Katherine Cunningham has pursued a life of advocacy and care, as a church educator and writer; founder and executive director of a community-based counseling non-profit; and now-retired Presbyterian minister and psychoanalyst. She has served with numerous international and US faith-based organizations committed to justice and human rights for Palestinians, as well as wider social justice initiatives. Her current project Focus: Palestine, co-authored with Noushin Darya Framke (both longtime members of the Israel/Palestine Mission Network), is a comprehensive resource that lifts up Palestinian voices while placing the situation into theological, historical, and political contexts.
Katherine A. Cunningham
She was set on this path during her freshman year at IU, when she enrolled in Steve Stein’s class on American Religion and read James Cone's Black Theology and Black Power. Graduating with a B.A. and then M.A. in Religious Studies (with a thesis on Jonathan Edwards), Katherine credits religious studies with teaching her, above all, about the ethics of scholarship, the excitement of doing comparative studies of different religious traditions, and the value of combining careful textual analysis with expansive knowledge of social contexts.

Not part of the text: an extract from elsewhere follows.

Computed values

At the r²SCAN level, MgZn3Se3Te (space group P3m1, no. 156) (+0.5% (11-20) biaxial strain) shows a computed Eg^dir of 1.053 eV. At the PET-OMAD-S (machine-learned potential) level, TaW2N3 (space group P31m, no. 157) shows a cell volume per atom of 12.0 Å³/atom. According to PBEsol, InGa3PSb2As (space group Pmm2, no. 25) has a polycrystalline longitudinal sound velocity of 4.346 km/s, a polycrystalline shear wave velocity of 2.456 km/s and a Debye temperature (elastic) of 273.8 K. At the PET-OMAD-S (machine-learned potential) level, aluminum (space group R-3m, no. 166) shows a cell volume per atom of 23.1 Å³/atom. In experiments on Al (Fm-3m), the volume is 16.60 Å³/atom (diffraction). At the r²SCAN level, KNaCu2Se2 (space group P-3m1, no. 164) shows a reciprocal of the direction-averaged inverse hole effective mass of 0.201 m_0. At the r²SCAN level, Sn5Ge4Si (space group Imm2, no. 44) (sheared by +2.25% between the [001] and [100] axes) shows a minimum optical phonon frequency ω_min at the Γ point (imaginary modes negative) of 38.94 1/cm. At the r2SCAN0 level, CuZn2GaTe4 (space group I-42m) shows a computed Eg^dir of 2.553 eV. According to PBEsol, In7N2P4As (space group R3m, no. 160) has a formation energy from the elements of 0.00 eV atom⁻¹. At the r²SCAN level, In6WO12 (space group R-3, no. 148) (+1.5% (0001) biaxial strain) shows an a-axis length of 9.661 angstrom, a length of lattice vector c of 8.837 angstrom, a crystal density of 7.426 g/cm³, an average nearest-neighbor distance of 2.035 angstrom, a minimum first-shell distance around W of 1.930 angstrom and a longest W bond length in the first coordination shell of 1.930 angstrom. Experimentally, unstrained In6WO12 (R-3) has a = 9.494, c = 8.952 Å. According to MACE-MPA-0 (machine-learned potential), Mo2IrSi3 (space group P4/mmm, no. 123) (remark: without LO-TO splitting) has a maximum zone-center phonon frequency (no LO-TO splitting) of 300 1/cm. At the PBEsol level, TiAuZnGa (space group Pmmm) shows a Poisson's ratio (Hill) of 0.313, a polycrystalline longitudinal sound velocity of 4.539 km/s, a polycrystalline shear wave velocity of 2.369 km/s and a Debye temperature (elastic) of 317.6 K. According to HSE06, FrInS2 (space group C2/c, no. 15) has a computed band gap Eg of 3.31 eV. According to PBEsol, YAgSe2 (space group P-421m, no. 113) has an elastic constant C13 of 43.91 GPa, an elastic constant C33 of 76.48 GPa, an elastic constant C44 of 30.22 GPa, a Poisson's ratio (Hill) of 0.288, a polycrystalline longitudinal sound velocity of 3.908 km/s and a polycrystalline shear wave velocity of 2.131 km/s. At the PET-OMat-S (machine-learned potential) level, Y2TiRh3 (space group P4/mmm, no. 123) shows an elastic constant C44 of 40.89 GPa, a Poisson's ratio (Hill) of 0.333, a polycrystalline longitudinal sound velocity of 4.884 km/s, a polycrystalline shear wave velocity of 2.443 km/s and a Debye temperature (elastic) of 309.2 K. At the PBEsol level, nickel tungstate (space group P2/c, no. 13) (+1% (001) biaxial strain) (remark: not the ground state) shows a minimum optical phonon frequency ω_min at the Γ point (imaginary modes negative) of 96.03 1/cm. At the PBEsol+SOC level, TlSnBr3 (space group R3c, no. 161) (remark: doubtful: it includes the strain energy of another functional's geometry) shows a formation energy from the elements of -0.88 eV atom⁻¹. At the r2SCAN+rVV10 level, Cu2HgPbS4 (space group I-42m, no. 121) shows a density of states within about 0.2 eV of the Fermi energy of 0.230 states/eV per atom. According to SevenNet-0 (machine-learned potential), CoNi2Fe3 (space group C2/m, no. 12) has a formation energy from the elements of -0.05 eV atom⁻¹. According to CAM-B3LYP, barium nitride (space group R-3c, no. 167) has a computed band gap Eg of 3.37 eV. At the r2SCAN+rVV10 level, OsTlOCl4 (space group C2/m) (+2% biaxial strain in the (100) plane) shows a cell volume per atom of 22.0 Å³/atom. At the PBEsol level, Ga4PAs2Sb (space group P-42m) shows a shear modulus (VRH average) of 40.90 GPa, a Young's modulus (Voigt–Reuss–Hill average) of 102.0 GPa, an elastic constant C11 of 106.0 GPa, an elastic constant C12 of 47.49 GPa, an elastic constant C13 of 47.64 GPa and an elastic constant C33 of 105.6 GPa. According to r²SCAN, RbK2LaBr6 (space group R3) has a static dielectric constant ε0 of 5.2. At the r2SCAN+D3(BJ) level, HfZrPtS6 (space group P3m1) shows a formation energy from the elements of -1.43 eV atom⁻¹. According to PBEsol, Hg2SSe (space group P63mc) has an elastic constant C44 of 12.55 GPa, a Poisson's ratio (Hill) of 0.377, a polycrystalline longitudinal sound velocity of 3.083 km/s, a polycrystalline shear wave velocity of 1.371 km/s and a Debye temperature (elastic) of 153.4 K.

Katherine continued her studies at Yale Divinity School, where she received her M.Div., and had an unexpected opportunity to spend several months in India. Thinking of the importance of mentorship and support, Katherine notes that a professor her husband Kurt was working with, at the Yale University Economic Growth Center, encouraged her to join her husband in New Delhi. “I was concerned about taking a summer off from a job,” Katherine explains, “but the professor challenged me and said, ‘You should go. When else will you have the opportunity to spend four months living in India? What would you like to learn there?’” Meeting the challenge, she used the time to set up encounters with persons working in NGO’s and institutes, learning from leaders involved in the work she was interested in, studying in local libraries, and traveling, as she puts it, “with intentionality.” That gift, she concludes, “shaped me professionally in ways that have a direct bearing on the international advocacy work I am now engaged in.” Her trip to India was not a “planned” part of the degree curriculum, but an “opportunity afforded me by someone who was nurturing the intellectual and professional life of a graduate student.” This is precisely what Katherine hopes to enable for recipients of support from the Katherine A. Cunningham Graduate Research Fund!